Jen Davis lives and works in New York City. She received her MFA from Yale University, and her BA from Columbia College Chicago. Her work is an honest and poignant look at self-image and isolation. She currently has a solo show at the Indianapolis Museum of Contemporary Art.

Hugh Kretschmer is a photographer based in Los Angeles and specializing in photo-illustration, advertising and editorial photography and design. Of his work, he says: ‘The idea is the most important ingredient. I’ve always appreciated concept because it adds another layer to the photograph and invites participation from the viewer. When I see something that is done well, where the artist really nails it, I find myself just staring. I can’t think of anything else that would be more of a compliment than that’. Kretschmer’s clients include Mastercard, Evian and the New York Times magazine.

Your work is highly conceptual. Can you talk a bit about your inspiration and how you decide what idea is worth putting into production?
‘My inspiration comes from many unidentifiable sources and is probably more like an amalgamation of different influences from many years of absorbing. I come from a very artistic family and there was a lot of reference around the house. As a result, my early work was heavily influenced by twentieth century painting and sculpture. I think the thread is still there and, perhaps, evident in the photos I did last week.

‘As far as the next personal project I put into the works, the decision is based on what will bring me the most creative satisfaction and push my book forward. It is best if it also gets me out of my comfort zone and has me trying things that I have not done: build a prop in a way that is untried or solve a visual problem by a technique I have not used before. I may sweat and I may fail. But at the end of the day, I can at least say I tried’.

Your personal, editorial and advertising work blend together well through mood and color palette. What conscious choices do you make to ensure that this happens?
‘I try my best to treat my subject with respect. I am not talking about the model I am photographing so much as the subject I am illustrating. I do my best to keep in mind what is important. I think this drives my choices in set design, styling, lighting and color scheme. Hopefully, with all these elements painstakingly put in place, the message is preserved and allowed to come through quickly with just enough extra detail to let the eye linger for a few more moments’.

You currently have a show up at Clark | Oshin Gallery. How did you make the selections for this show and is it mainly your personal work that is included?
‘The collection is very close to an even split between assignment and personal work. The selections were really based on my heart of hearts and the projects that will always have a place there. There are some real favorites from ten years ago that I look at today and I still say to myself, “That was a great day”.

‘But, I had help, too. I presented the first cut to Nan and Kathleen, the curators, and we worked together from there. There was very little back and forth because I think they were both in sync with my sensibilities’.

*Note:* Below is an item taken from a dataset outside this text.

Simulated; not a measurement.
{"formula": "YRh5As2", "space_group": "Immm", "property": "optical response and colour of a metal", "method": {"name": "r²SCAN", "program": "dft", "known_error": "In our tests on 21 metals, its reflectance near 633 nm missed the measured one by 4 percentage points in the median, but by 19 to 28 in copper, TiN and AuAl₂, and in an earlier test by 38 in VN."}, "notes": ["The spectrum is that of independent particles, without local fields or spin–orbit coupling. The free electrons' damping isn't calculated, but taken as 0.1 eV. The transitions between bands are smeared by 0.1 eV, and their lifetimes, which would smooth peaks and dips, are left out.", "A reflectance is a flat surface's at normal incidence, and the colour is that of its mirror reflection in daylight. They and ε are means over polarisations. The film is free-standing and has that mean ε, and the sunlight is AM1.5G. The sphere is far smaller than the wavelength, and a value for a range is a mean over photon energy.", "The lowest plasmon is taken as the first energy at which ε₁ rises through zero with an ε₂ under 2, or under 5 if that zero is sharp. The strongest peak of energy loss can lie far higher. Over 8 eV ε₁ often grazes zero, so the plasmon can be many eV wide, and another zero could have counted. Its energy hasn't been tested against measurement."], "structure": {"cell": {"a": 3.883, "b": 6.942, "c": 9.602}, "sites": [["Y", "2a", 0, 0, 0], ["Rh", "2d", 0.5, 0, 0.5], ["Rh", "8l", 0, 0.1983, 0.3562], ["As", "4j", 0.5, 0, 0.2523]], "relaxed_in": "r²SCAN", "starting_structure": "a calculated one from the Alexandria database"}, "values": {"unscreened_plasma_energy_of_free_electrons_eV": 3.52, "least_unscreened_plasma_energy_over_polarisations_eV": 3.22, "polarisation_of_plasmon_and_onset": "along a", "lowest_plasmon_eV": 15.08, "interband_onset_eV": null, "reflectance_percent": {"450 nm": 56, "550 nm": 57, "633 nm": 57, "650 nm": 58}, "permittivity_at_633_nm": {"ε1": -2.4, "ε2": 23}, "interband_ε2": {"0.5 eV": 45, "0.75 eV": 38, "1 eV": 39, "1.25 eV": 39, "1.5 eV": 33, "2 eV": 23, "3 eV": 13, "5 eV": 7.8}, "plasmonic_quality_−ε1/ε2_at_633_nm": 0.1, "colour_CIELAB": {"L*": 80, "a*": -1, "b*": 1, "C*": 1}, "sunlight_absorbed_by_an_opaque_piece_percent": 40, "daylight_through_a_10_nm_film_percent": 20, "width_of_hyperbolic_range_eV": 0.0, "absorption_of_a_small_sphere_in_water_um2_per_um3": {"400 to 700 nm": 14, "700 to 1350 nm": 4.1}, "mean_interband_ε2_from_800_to_2500_nm": 38}, "ground_state": {"method": "r²SCAN", "program": "dft", "energy_above_hull_meV_per_atom": 35, "magnetic_order": "none"}, "notes_on_the_results": {"notes": ["The free electrons' plasma energy is 3.52 eV (3.9 along a, 3.4 along b and 3.2 along c). The plasmon is given for light polarised along a, where the crystal conducts best. That polarisation's ε₁ first rises through zero at 0.95 eV, but with an ε₂ of 23 that is too damped to count as a plasmon. The lowest zero that is sharp, or has little loss, is the plasmon at 15.08 eV.", "For light polarised along a, the ε₂ of the transitions between bands is already over 1 at 0.3 eV, the lowest energy that is looked at, so no onset is given. A clear window, in which it stays under 1 just above the plasmon, is looked for only where the plasmon lies under 5 eV.", "At 633 nm, by axis, ε is 1.2 + 17i along a, −2.6 + 28i along b and −5.7 + 25i along c. Depending on the polarisation, it reflects 50% along a, 61% along b and 62% along c, a contrast of 12 points.", "The absorption of a small sphere of it in water has no strong, clear peak between 0.5 and 5 eV, but rises to 59 μm² per μm³ by 5 eV. The sphere's plasmon needs ε₁ near −3.5 and a small ε₂.", "From 6.03 eV to 7.20 eV, ε₁ is negative for one polarisation and positive for another, and that is the widest of several such stretches. But to count as hyperbolic it has to be larger in size than ε₂ in both, and no such range is 0.05 eV wide. Within that stretch it comes nearest at 6.72 eV, where ε is −0.11 + 5.5i along a, −1.1 + 5.8i along b and 0.95 + 5.5i along c."]}, "run_times": {"this_property": ["r²SCAN single point with independent-particle optics (8 atoms, 540 k-points, 270-point k-mesh for the optics, 134 bands, k·p interpolation between the k-points): 84 s on 4 vCPUs (AMD EPYC)."]}}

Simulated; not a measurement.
{"material": "amorphous Hf₅₅Y₃₆Al₉ oxide", "nominal_atomic_percent": {"Al": 3.24, "Hf": 19.82, "O": 63.96, "Y": 12.97}, "how_its_cells_were_made": "The learned potential PET-MAD-S 1.6 cooled 6 melts of about 99 atoms (starting temperature 4300 to 4500 K) at 95 to 99 K/ps, with its pressure corrected to DFT's, to 45% of their starting temperature, and then to 300 K in a few ps. VASP, in r²SCAN+rVV10 without spin, then relaxed each glass's atoms and volume at 0 K. Springs kept the hot anions from pairing. So fast a quench leaves more disorder than a real glass has, and the composition may really crystallise or unmix.", "cell": "Number 3 of 6. One cell's values scatter about the glass's.", "atoms_in_the_cell": {"Al": 3, "Hf": 20, "O": 64, "Y": 13}, "structure": {"method": "A learned potential's quench, last relaxed in r²SCAN+rVV10 by our DFT code.", "cubic_cell_side_angstrom": 10.74, "positions_angstrom": {"Al": [[0.08, 5.24, 2.18], [8.52, 4.78, 4.43], [7.54, 7.79, 5.92]], "Hf": [[2.15, 6.5, 4.53], [7.2, 10.54, 4.94], [5.66, 2.75, 4.95], [9.96, 0.12, 0.27], [10.48, 8.59, 4.95], [4.32, 0.61, 7.11], [1.51, 2.37, 1.1], [3.86, 4.92, 7.01], [9.34, 9.65, 7.74], [4.28, 8.94, 4.82], [7.12, 9.09, 10.52], [4.94, 0.67, 1.85], [9.73, 4.03, 10.16], [5.06, 8.06, 8.36], [5.62, 5.97, 4.3], [7.34, 5.05, 7.87], [10.1, 1.34, 3.55], [3.68, 4.8, 2.07], [9.86, 7.53, 10.27], [6.39, 5.67, 0.36]], "O": [[6.56, 9.27, 1.73], [6.1, 8.18, 4.64], [6.17, 6.44, 2.37], [1.11, 0.24, 1.16], [3.72, 6.78, 3.13], [9.26, 3.13, 4.14], [4.15, 9.17, 6.87], [2.29, 8.73, 4.84], [0.93, 7.15, 6.04], [4.07, 6.67, 5.58], [7.99, 4.33, 0.51], [4.15, 6.08, 0.58], [0.19, 9.76, 6.54], [9.24, 7.72, 6.51], [8.93, 5.79, 9.0], [0.09, 6.02, 0.53], [5.95, 4.75, 9.3], [8.49, 8.47, 9.12], [0.11, 10.21, 3.77], [8.8, 4.68, 6.29], [5.05, 1.7, 8.53], [9.36, 5.64, 3.09], [6.09, 1.69, 0.5], [6.58, 6.97, 7.32], [8.09, 0.11, 10.4], [7.99, 7.08, 0.49], [1.19, 2.05, 3.14], [9.67, 8.94, 1.02], [6.86, 4.11, 3.92], [4.31, 10.2, 0.44], [7.46, 9.55, 6.62], [5.78, 4.45, 6.35], [0.6, 2.4, 6.24], [8.27, 3.29, 8.59], [2.5, 4.15, 0.57], [0.61, 7.46, 3.42], [6.0, 9.81, 8.92], [3.74, 6.35, 8.28], [2.53, 0.28, 7.84], [5.44, 4.07, 1.34], [4.27, 4.25, 4.04], [5.13, 10.73, 5.25], [9.1, 1.22, 1.89], [3.86, 2.23, 5.87], [8.52, 8.94, 4.32], [0.06, 9.85, 9.4], [6.25, 1.42, 3.41], [5.74, 7.56, 10.23], [3.57, 2.11, 1.9], [1.64, 4.96, 3.14], [2.11, 4.92, 5.94], [3.94, 9.79, 2.98], [8.92, 0.72, 5.05], [3.2, 8.49, 9.15], [0.62, 7.29, 8.81], [0.43, 4.3, 8.77], [10.59, 2.04, 10.19], [10.62, 3.67, 1.34], [3.16, 3.67, 8.34], [8.96, 0.79, 7.9], [2.26, 8.22, 0.82], [7.59, 6.34, 4.78], [2.54, 1.72, 10.18], [6.8, 1.72, 6.21]], "Y": [[4.51, 8.13, 1.42], [1.4, 2.34, 8.35], [2.43, 10.23, 10.16], [2.08, 3.05, 4.8], [1.67, 9.31, 2.6], [10.53, 5.83, 7.32], [7.43, 2.85, 2.0], [1.93, 8.73, 7.33], [7.11, 1.36, 8.99], [9.13, 2.42, 6.46], [2.3, 6.45, 10.11], [4.36, 3.02, 10.18], [8.06, 7.61, 2.64]]}}, "density": {"method": "The volume that VASP's r²SCAN+rVV10 gave after the learned potential's quench.", "known_error": "It was 4% from the measured density (root mean square) in 45 oxide glasses and dense films.", "g_per_cm3": 7.82}, "thermal_conductivity": {"method": "Calculated by the harmonic theory of Allen and Feldman, in r²SCAN+rVV10 without spin, by our plane-wave PAW DFT code. That relaxed the cell's atoms again at its volume, to 0.003 eV/Å, and found its force constants by perturbation theory, at 500 eV and Γ. They were interpolated to 4×4×4 wavevectors, with the long-ranged forces of the Born charges. A mode's diffusivity sums its couplings to the others by the heat flux, and we gave that sum's delta function a Gaussian's standard deviation of 1.1 meV, which is four spacings of the lower half of the modes. The modes have Bose–Einstein statistics, and the structure is frozen at every temperature. Anharmonicity, the long free paths of sound waves, any electrons' heat and a film's interfaces are left out.", "known_error": "It usually reads low, and it failed its check on films. For about 55 bulk oxide glasses at room temperature, it gave a median 0.8 of the measured value, and 0.65 to 1.1 for eight in ten. About a quarter of those were measured as diffusivities, which we multiplied by our own heat capacities. For 19 oxide and nitride films the median was 0.8 too, but that range was 0.5 to 1.6, and it predicted the changes between one laboratory's films no better than assuming none. In–Zn and In–Ga–Zn oxides read 0.45 to 0.75, and no oxide of Hf or Zr could be checked. Other temperatures are nearly unchecked, and the cold values can be much lower still, as Si₃N₄'s was at 100 K.", "cautions": ["Some of these results are doubtful; see the notes after them."], "at_300_k_w_per_m_k": 0.878, "along_x_y_and_z_at_300_k_w_per_m_k": [0.885, 0.888, 0.86], "by_temperature_w_per_m_k": {"100 K": 0.443, "150 K": 0.608, "200 K": 0.73, "250 K": 0.817, "300 K": 0.878, "400 K": 0.952, "500 K": 0.993, "600 K": 1.02}, "notes_on_the_results": {"cautions": ["In this cell, some interpolated modes away from Γ are imaginary, and are left out."]}}, "dielectric_response": {"method": "Perturbation theory in r²SCAN+rVV10 by our DFT code, on a shifted 2×2×2 mesh, with the ions' part from the harmonic modes at Γ. One soft mode can dominate that part in a cell.", "known_error": "These weren't themselves checked against measurements. In 356 oxide cells both constants were a median 2% above those of a method in VASP, whose static constant erred by about 25% against measured oxides. That one was 1.6 to 1.8 times too high for five of nine films with much La or Zr, and only 0.4 to 0.6 of the four highest measured constants, those of Nb₂O₅, SrTa₂O₆, LaLuO₃ and a bismuth borate.", "electronic_dielectric_constant": 4.22, "static_dielectric_constant": 22.8, "mean_born_charges_e": {"Al": 3.06, "Hf": 4.87, "O": -2.45, "Y": 3.88}}, "run_times": ["r²SCAN+rVV10 relaxation, perturbation theory with a field and Allen–Feldman sums in our DFT code (100 atoms): 705 s on 16 vCPUs (AMD EPYC)."]}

Among other things, your work is very playful. Do you have specific goals that you want it to achieve?
‘My work has been described as many things, from “dark” to “whimsical”. I like that and I take it as a compliment. I appreciate a great many things and, perhaps, that’s showing up in my work. Regardless, I think the biggest goal it has to achieve is fulfilling me creatively. That is first and foremost and has always been that way. I would love it to bring me the next great job and I would not be honest if said otherwise. Lately, I have been pushing a few projects in a brighter, more colorful direction while maintaining a fanciful approach’.

How do you see the movement of more and more content online changing the way that you work in the future?
‘Good question! More and more photographers and less and less print jobs. The equation can be overwhelming. Or an opportunity to evolve. I have done two such evolutions in my career and each has been uncomfortable. Growth always has its pains. But the rewards have been amazing and I am glad I went through them. I think this, too, will be one of those times and, hopefully, bring more creativity and innovation’.